Throughout the material below, count the lines that include the string "remark", then report only the resulting number.
═══ Dataset content
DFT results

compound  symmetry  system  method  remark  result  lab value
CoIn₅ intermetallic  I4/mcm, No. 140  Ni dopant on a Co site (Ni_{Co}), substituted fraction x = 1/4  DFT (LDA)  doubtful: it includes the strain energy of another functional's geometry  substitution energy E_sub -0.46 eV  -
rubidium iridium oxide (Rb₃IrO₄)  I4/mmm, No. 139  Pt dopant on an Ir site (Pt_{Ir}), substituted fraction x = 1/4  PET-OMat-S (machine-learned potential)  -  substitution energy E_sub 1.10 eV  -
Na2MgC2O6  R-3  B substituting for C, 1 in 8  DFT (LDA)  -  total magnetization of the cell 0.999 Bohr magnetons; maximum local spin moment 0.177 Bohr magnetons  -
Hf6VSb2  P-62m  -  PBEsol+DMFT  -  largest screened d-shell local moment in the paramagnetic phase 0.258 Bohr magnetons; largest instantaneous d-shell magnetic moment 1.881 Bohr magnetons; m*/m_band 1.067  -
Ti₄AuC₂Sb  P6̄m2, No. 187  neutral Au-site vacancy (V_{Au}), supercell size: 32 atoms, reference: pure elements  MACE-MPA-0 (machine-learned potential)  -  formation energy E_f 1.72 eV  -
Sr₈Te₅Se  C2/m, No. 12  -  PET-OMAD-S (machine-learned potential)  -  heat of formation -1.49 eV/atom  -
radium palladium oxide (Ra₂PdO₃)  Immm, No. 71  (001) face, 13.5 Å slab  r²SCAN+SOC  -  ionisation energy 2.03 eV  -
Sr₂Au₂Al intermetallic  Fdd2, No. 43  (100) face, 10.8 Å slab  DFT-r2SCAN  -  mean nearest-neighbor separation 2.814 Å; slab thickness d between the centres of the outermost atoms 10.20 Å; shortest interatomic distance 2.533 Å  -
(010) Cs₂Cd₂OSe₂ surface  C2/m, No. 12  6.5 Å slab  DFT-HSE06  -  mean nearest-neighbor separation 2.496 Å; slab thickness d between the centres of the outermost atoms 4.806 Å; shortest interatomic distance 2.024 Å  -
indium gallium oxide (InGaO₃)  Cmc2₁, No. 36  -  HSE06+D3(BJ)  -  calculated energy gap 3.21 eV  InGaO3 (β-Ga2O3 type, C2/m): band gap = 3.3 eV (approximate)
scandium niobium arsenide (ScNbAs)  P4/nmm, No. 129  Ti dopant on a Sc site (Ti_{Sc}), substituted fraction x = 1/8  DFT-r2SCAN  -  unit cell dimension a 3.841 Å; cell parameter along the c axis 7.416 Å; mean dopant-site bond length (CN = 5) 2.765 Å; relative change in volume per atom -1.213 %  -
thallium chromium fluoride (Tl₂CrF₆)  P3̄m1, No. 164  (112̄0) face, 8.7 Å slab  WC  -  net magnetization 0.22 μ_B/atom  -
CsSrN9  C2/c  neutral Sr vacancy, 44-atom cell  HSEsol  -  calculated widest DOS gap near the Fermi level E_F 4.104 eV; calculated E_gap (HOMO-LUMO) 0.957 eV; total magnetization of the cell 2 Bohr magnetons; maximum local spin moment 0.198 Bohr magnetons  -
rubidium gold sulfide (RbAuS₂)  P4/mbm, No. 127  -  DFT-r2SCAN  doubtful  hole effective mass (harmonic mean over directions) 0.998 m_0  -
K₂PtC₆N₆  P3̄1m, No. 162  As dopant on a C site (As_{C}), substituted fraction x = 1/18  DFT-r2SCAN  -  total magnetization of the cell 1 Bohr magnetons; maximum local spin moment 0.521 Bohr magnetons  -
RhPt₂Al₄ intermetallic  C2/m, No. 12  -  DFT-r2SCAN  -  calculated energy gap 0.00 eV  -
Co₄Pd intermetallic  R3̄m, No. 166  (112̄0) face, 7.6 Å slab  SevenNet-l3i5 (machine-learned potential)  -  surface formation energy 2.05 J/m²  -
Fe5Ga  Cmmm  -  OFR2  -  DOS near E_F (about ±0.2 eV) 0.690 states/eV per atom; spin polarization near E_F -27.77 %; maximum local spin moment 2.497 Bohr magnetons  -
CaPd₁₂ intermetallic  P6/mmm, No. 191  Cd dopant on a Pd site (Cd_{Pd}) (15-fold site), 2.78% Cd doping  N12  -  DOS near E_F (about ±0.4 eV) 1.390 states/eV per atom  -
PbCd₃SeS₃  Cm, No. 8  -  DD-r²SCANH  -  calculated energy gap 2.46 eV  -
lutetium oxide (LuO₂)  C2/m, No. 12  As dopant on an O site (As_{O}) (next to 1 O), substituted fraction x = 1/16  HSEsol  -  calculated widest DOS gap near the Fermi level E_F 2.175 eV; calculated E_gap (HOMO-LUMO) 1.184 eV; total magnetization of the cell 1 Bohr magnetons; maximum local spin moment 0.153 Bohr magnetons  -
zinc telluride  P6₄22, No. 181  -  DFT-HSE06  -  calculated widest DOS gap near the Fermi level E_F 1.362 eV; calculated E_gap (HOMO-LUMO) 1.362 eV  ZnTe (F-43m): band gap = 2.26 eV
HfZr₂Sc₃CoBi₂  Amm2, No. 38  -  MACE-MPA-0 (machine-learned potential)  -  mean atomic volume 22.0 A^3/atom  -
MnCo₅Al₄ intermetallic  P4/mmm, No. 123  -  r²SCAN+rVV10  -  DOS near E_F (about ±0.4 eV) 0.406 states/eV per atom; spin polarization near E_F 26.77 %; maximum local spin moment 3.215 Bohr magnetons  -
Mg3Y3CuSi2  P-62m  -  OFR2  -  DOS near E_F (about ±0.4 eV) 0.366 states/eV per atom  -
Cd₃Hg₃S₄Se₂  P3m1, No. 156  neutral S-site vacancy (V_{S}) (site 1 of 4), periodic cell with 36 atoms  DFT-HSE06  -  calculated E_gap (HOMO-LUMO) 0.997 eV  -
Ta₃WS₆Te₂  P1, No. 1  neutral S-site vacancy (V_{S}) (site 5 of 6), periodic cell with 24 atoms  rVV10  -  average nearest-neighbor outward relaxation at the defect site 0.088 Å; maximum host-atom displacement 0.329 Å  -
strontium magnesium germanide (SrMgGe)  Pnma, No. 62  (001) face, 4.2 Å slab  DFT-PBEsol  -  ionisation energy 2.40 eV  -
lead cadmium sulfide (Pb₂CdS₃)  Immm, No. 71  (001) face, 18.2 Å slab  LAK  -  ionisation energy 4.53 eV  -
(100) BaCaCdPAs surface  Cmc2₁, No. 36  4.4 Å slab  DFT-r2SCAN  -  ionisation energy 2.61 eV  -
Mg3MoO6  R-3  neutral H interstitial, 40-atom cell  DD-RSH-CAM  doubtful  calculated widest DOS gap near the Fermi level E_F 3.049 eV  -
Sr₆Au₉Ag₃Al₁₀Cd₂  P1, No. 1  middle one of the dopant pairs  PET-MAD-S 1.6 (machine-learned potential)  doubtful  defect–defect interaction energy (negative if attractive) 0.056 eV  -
══════
═══ Dataset content
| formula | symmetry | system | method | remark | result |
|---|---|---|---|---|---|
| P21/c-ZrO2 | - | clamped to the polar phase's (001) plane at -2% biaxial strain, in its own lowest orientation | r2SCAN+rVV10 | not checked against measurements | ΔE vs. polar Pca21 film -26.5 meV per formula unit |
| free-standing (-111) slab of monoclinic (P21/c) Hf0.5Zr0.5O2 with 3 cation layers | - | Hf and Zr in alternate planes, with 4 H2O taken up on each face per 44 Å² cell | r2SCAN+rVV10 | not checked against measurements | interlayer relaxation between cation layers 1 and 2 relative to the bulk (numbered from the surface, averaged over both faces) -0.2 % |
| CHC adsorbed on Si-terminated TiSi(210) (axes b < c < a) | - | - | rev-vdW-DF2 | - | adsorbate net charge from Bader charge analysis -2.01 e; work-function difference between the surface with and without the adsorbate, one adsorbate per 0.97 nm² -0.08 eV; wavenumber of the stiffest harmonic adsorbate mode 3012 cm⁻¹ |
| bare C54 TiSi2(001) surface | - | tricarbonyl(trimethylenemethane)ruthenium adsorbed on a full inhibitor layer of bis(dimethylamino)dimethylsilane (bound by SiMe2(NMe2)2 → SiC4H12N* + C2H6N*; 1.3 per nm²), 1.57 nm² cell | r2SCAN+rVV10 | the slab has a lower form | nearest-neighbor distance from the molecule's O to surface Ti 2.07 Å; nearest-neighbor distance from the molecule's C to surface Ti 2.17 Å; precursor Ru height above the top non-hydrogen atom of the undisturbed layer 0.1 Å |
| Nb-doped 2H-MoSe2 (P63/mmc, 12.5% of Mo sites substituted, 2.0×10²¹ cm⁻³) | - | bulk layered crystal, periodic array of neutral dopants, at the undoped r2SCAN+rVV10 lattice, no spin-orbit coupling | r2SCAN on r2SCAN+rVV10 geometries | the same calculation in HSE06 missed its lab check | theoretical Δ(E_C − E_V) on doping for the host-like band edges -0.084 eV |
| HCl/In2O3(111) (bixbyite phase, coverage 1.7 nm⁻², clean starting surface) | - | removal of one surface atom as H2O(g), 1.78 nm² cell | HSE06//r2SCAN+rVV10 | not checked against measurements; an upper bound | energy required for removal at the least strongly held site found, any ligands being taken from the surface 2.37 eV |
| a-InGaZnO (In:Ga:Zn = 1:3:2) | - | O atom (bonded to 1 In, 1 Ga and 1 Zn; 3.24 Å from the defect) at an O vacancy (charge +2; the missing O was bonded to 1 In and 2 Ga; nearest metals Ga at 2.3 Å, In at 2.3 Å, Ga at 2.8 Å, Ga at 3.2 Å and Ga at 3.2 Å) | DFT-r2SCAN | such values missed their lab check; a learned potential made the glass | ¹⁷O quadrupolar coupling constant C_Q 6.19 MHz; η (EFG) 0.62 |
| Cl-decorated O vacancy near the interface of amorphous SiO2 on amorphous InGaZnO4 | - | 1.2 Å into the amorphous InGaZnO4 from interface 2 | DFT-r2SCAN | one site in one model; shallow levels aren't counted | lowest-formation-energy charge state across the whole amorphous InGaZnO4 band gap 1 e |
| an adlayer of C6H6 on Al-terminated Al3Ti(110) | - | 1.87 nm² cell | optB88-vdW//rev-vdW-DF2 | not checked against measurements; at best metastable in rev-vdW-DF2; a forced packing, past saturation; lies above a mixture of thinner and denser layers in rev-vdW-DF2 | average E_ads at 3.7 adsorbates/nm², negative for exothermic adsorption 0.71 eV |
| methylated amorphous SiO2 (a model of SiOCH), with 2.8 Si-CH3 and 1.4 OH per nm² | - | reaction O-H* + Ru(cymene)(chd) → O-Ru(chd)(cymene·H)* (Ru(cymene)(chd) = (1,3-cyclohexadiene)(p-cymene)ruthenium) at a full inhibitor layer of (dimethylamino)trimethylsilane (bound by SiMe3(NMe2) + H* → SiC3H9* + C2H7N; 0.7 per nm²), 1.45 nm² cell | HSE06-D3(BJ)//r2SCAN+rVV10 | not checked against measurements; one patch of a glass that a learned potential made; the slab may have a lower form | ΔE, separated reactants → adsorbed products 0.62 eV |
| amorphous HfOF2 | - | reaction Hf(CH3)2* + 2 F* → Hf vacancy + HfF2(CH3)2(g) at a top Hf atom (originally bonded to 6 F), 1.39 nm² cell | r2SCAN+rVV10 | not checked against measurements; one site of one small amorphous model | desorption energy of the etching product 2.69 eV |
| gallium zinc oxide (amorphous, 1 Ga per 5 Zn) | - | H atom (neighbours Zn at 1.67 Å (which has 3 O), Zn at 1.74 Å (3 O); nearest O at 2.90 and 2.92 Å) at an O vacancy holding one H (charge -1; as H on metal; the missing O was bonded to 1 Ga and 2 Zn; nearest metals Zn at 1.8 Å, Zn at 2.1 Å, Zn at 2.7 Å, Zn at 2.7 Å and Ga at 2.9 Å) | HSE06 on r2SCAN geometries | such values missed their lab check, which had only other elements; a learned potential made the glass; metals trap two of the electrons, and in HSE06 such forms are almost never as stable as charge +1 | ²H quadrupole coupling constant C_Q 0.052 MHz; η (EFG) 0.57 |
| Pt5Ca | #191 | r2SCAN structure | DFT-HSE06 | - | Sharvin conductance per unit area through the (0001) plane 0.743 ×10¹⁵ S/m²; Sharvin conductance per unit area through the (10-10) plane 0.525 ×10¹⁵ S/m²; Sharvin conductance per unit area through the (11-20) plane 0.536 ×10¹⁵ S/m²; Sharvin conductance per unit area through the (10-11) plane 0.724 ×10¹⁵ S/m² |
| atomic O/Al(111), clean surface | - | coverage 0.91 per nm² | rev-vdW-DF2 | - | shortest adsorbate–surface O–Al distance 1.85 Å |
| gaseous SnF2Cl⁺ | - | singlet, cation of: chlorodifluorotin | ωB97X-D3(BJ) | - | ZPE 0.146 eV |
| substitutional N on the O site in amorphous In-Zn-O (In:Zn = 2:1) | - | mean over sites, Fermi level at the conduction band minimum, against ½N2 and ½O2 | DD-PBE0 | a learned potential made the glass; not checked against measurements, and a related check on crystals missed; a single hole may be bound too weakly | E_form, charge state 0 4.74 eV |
══════
Answer box: 2